The corals live in a saltwater tank with water pumped in from Mā‘alaea Bay, surrounded by yellow tang and native Hawaiian collector urchins that keep the coral clean by eating the algae on it. They’re fed a blend of powdered marine plankton and rest under blue and pink fluorescent lights that mimic the wavelengths that the corals would get from sunlight in their natural habitat.
The coral are ready to return to the wild when they have fully encrusted the base material. Some of the coral on the tiles need more time to grow, but most of the coral on the plugs are “ready to go,” Paradis said.
“That way it’s fully encased by the coral, so when it’s outplanted there’s no foreign material in the ocean,” he explained. “It’s just a standard practice of restoration.”
Once the Marine Institute gets its special activities permit renewed, the team will survey the dive spot and make a plan for placing the corals back in the bay on a hard, bare surface.

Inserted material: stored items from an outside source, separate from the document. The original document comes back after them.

H 3.538 10.852 6
H 7.075 10.852 6
H 10.613 10.852 6
H 0 2.487 6.701
H 3.538 2.487 6.701
H 7.075 2.487 6.701
H 10.613 2.487 6.701
H 0 8.193 6.701
H 3.538 8.193 6.701
H 7.075 8.193 6.701
H 10.613 8.193 6.701
In 0 0 7.658
In 3.538 0 7.658
In 7.075 0 7.658
In 10.613 0 7.658
N 0 2.165 7.658
N 3.538 2.165 7.658
N 7.075 2.165 7.658
N 10.613 2.165 7.658
In 0 5.706 7.658
In 3.538 5.706 7.658
In 7.075 5.706 7.658
In 10.613 5.706 7.658
N 0 7.87 7.658
N 3.538 7.87 7.658
N 7.075 7.87 7.658
N 10.613 7.87 7.658
In 1.769 2.853 8.68
In 5.307 2.853 8.68
In 8.844 2.853 8.68
In 12.382 2.853 8.68
N 1.769 5.018 8.68
N 5.307 5.018 8.68
N 8.844 5.018 8.68
N 12.382 5.018 8.68
In 1.769 8.558 8.68
In 5.307 8.558 8.68
In 8.844 8.558 8.68
In 12.382 8.558 8.68
N 1.769 10.723 8.68
N 5.307 10.723 8.68
N 8.844 10.723 8.68
N 12.382 10.723 8.68
N 1.783 2.131 10.712
N 5.306 2.111 10.669
N 8.83 2.132 10.711
N 12.382 2.139 10.718
In 1.761 5.658 10.731
In 5.306 5.671 10.712
In 8.853 5.658 10.731
N 1.772 7.839 10.706
N 5.307 7.846 10.704
N 8.841 7.839 10.707
N 12.382 7.831 10.708
In 1.777 11.359 10.744
In 5.307 11.352 10.734
In 8.837 11.36 10.743
In 12.382 11.364 10.738
In 12.382 5.649 10.751
In 0.014 2.85 11.708
In 3.574 2.829 11.7
In 7.038 2.829 11.699
In 10.599 2.85 11.708
N 3.544 4.989 11.719
N 7.069 4.989 11.716
In 0 8.546 11.704
In 10.613 8.546 11.705
In 3.539 8.558 11.702
In 7.074 8.558 11.703
N 0.008 5.004 11.785
N 10.606 5.005 11.786
N 0.001 10.702 11.764
N 3.545 10.711 11.79
N 7.069 10.712 11.79
N 10.612 10.702 11.763
N 0.056 2.135 13.801
N 10.557 2.134 13.801
N 3.802 2.22 13.801
N 6.811 2.221 13.8
In 3.56 5.587 13.806
In 7.056 5.588 13.8
N 0.022 7.818 13.8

Holes will be drilled for the coral on the plugs and the coral on the plates will be attached with a marine-grade epoxy. The team will monitor the coral quarterly, Paradis said.
The coral will likely be planted around November or December, after the threat of coral bleaching has passed during the warmer months but before the winter swells arrive.
The yacht in Honolua was one of 12 boat groundings in Maui Nui in 2023 — not including the roughly 80 boats damaged or destroyed in the Lahaina wildfires — compared to just two in 2022, according to the state Division of Boating and Ocean Recreation.
Even with the rise in groundings, Paradis said the team hasn’t been called to help salvage more coral than usual. Some incidents were on sand, including the former Navy torpedo boat “Chaparral” that grounded next to a seawall in North Kīhei in January.
There’s a silver lining to the salvaged coral from Honolua — Paradis said the team will be planting more colonies than they collected because the salvaged coral was cut into pieces, and these colonies could eventually grow much bigger over time.
“Lobe coral is one of the reef dominators in Hawai‘i, and they grow very large, extremely large,” Paradis said. “They can be thousands of years old also. So these, though they’re small, over time they will contribute to the reef, and they will build the reef and build habitat for the fish.”